A recent Herald story focused on the discontent of parents and students affected by the latest change in the high school attendance area for Central and Red River (" New school boundary lines draw ire ," Page A3, March 8). The complaints are based mainly on the proximity question of the new Central attendance boundary that now extends to within four blocks of Red River.

I truly understand that this will be an adjustment for some. In fact, my own son was affected by the change in the middle school attendance area. He will be required to attend a different middle school than the one his brother has attended for the past three years.

I just hope that those who feel like they are being forced into a lesser choice for high schools would have conversations with current Central students. Ask them how many new friends at Central they made their freshmen year. Ask them if they felt comfortable and welcome at Central. Ask them if they feel like Central is a place where you can fit in and stand out at the same time.


Other recent Herald stories have described the ongoing debate between the school district and the city over parking for Central students and staff. Then, compound that situation with the prospect of a new library being built right on top of the current Central staff parking lot and its nearly 100 badly needed spaces.

It has taken more than a decade to improve the parking situation around Central, and now we are faced with the possibility that it will be worse than ever before. I'm not against a new library, but there just isn't enough room near Central.

And I won't sidestep the story that dominated the Herald's headlines earlier this month. I'm not going to share publicly the emotions that many of my colleagues and I felt about that story, but those who know us personally know how much it has affected us.

All I will say is that for every teacher across the country who makes headlines such as that, there are hundreds of thousands of teachers who never will.

Beyond our building, I know there are thousands of Central alumni who know how special this place is. Many have taken a science class from Mr. Ames or been a part of Mrs. Aleshire's pep band. Others have learned lessons about Shakespeare from Mr. Frette or lessons about character and commitment from Coach Berg.

This past fall, Central honored another class of distinguished alumni who are considered national leaders in their fields. Last month, a tremendous group of student-athletes was inducted into the Grand Forks Central Athletic Hall of Fame, a Hall of Fame that includes former NBA, NHL and NFL players along with Olympians.

On a regular basis, I see my teaching colleagues take home large piles of papers. Those colleagues work nights and weekends to give their students the best educational experience they can - and our test scores show that.

Earlier this month, I judged a speech tournament at Central and watched speech adviser Yvonne Kalka work more than 10 straight hours coordinating a huge speech meet, then spend the next two hours doing hair and makeup for the drama department's awesome production of "The Addams Family."

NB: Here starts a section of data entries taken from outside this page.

The ML-estimated high-frequency permittivity of SrSiSb2 is 11.1.
entry: HfNbMnTiVC5 | ML-estimated hardness H | 20.1 GPa
Gd2C2O7 (C2/m)    ML-estimated thermal conductivity    2.9 W m⁻¹ K⁻¹
Note that the room-temperature ML-estimated band gap of AgAs2GaSe6 is 1.41 eV.
In the case of NaBr0.95Cl0.05, the room-temperature ML-estimated band gap is 7.06 electron volts.
Keep in mind that the ML-estimated band-gap energy of K3Nd4Cr6Bi3O30 is 1.25 eV.
Property summary for Ni3S: ML-estimated shear modulus, 56 GPa.
ZrPbSe3 [R-3] has a room-temperature ML-estimated thermal conductivity κ of 0.58 W/mK.
Fe7Li6N16 displays an ML-estimated incompressibility of 80 GPa.
Nominal ML-estimated band gap of Ba0.25Cd0.75Al2S4: 3.25 electron volts
The ML-estimated high-frequency dielectric constant of GaVO4 equals 4.00.
The ML-estimated enthalpy of formation characteristic of FeHSe2 is -0.27 eV/atom.
Zr5NiBi3 shows an ML-estimated Debye temperature Θ_D of around 256 kelvin.
LuAl2Rh5 displays an ML-estimated θ_D of 340 K.
ML-estimated Debye temperature (RbZnH3): 380 kelvin
OK so GaP0.13Sb0.87 has an ML-estimated fundamental gap of 0.47 eV.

I know Central teachers who also coach and who put in more than 60 hours a week for months at a time. I see miracle workers in our special education department who never give up on kids.

And every year, I see Central students do amazing things, whether it's excelling on the stage, on the playing field or in the classroom.

Eighteen years ago, Central took a chance on an English teacher fresh out of college to be its head wrestling coach; and for that, I am forever grateful. I love my job. I look forward to going to work every day, and I can't imagine being anywhere else.

They say that if you love what you do, you never have to work a day in your life. Central has done that for me.

Berglund is an English teacher at Central High School. He also is the school newspaper and yearbook adviser.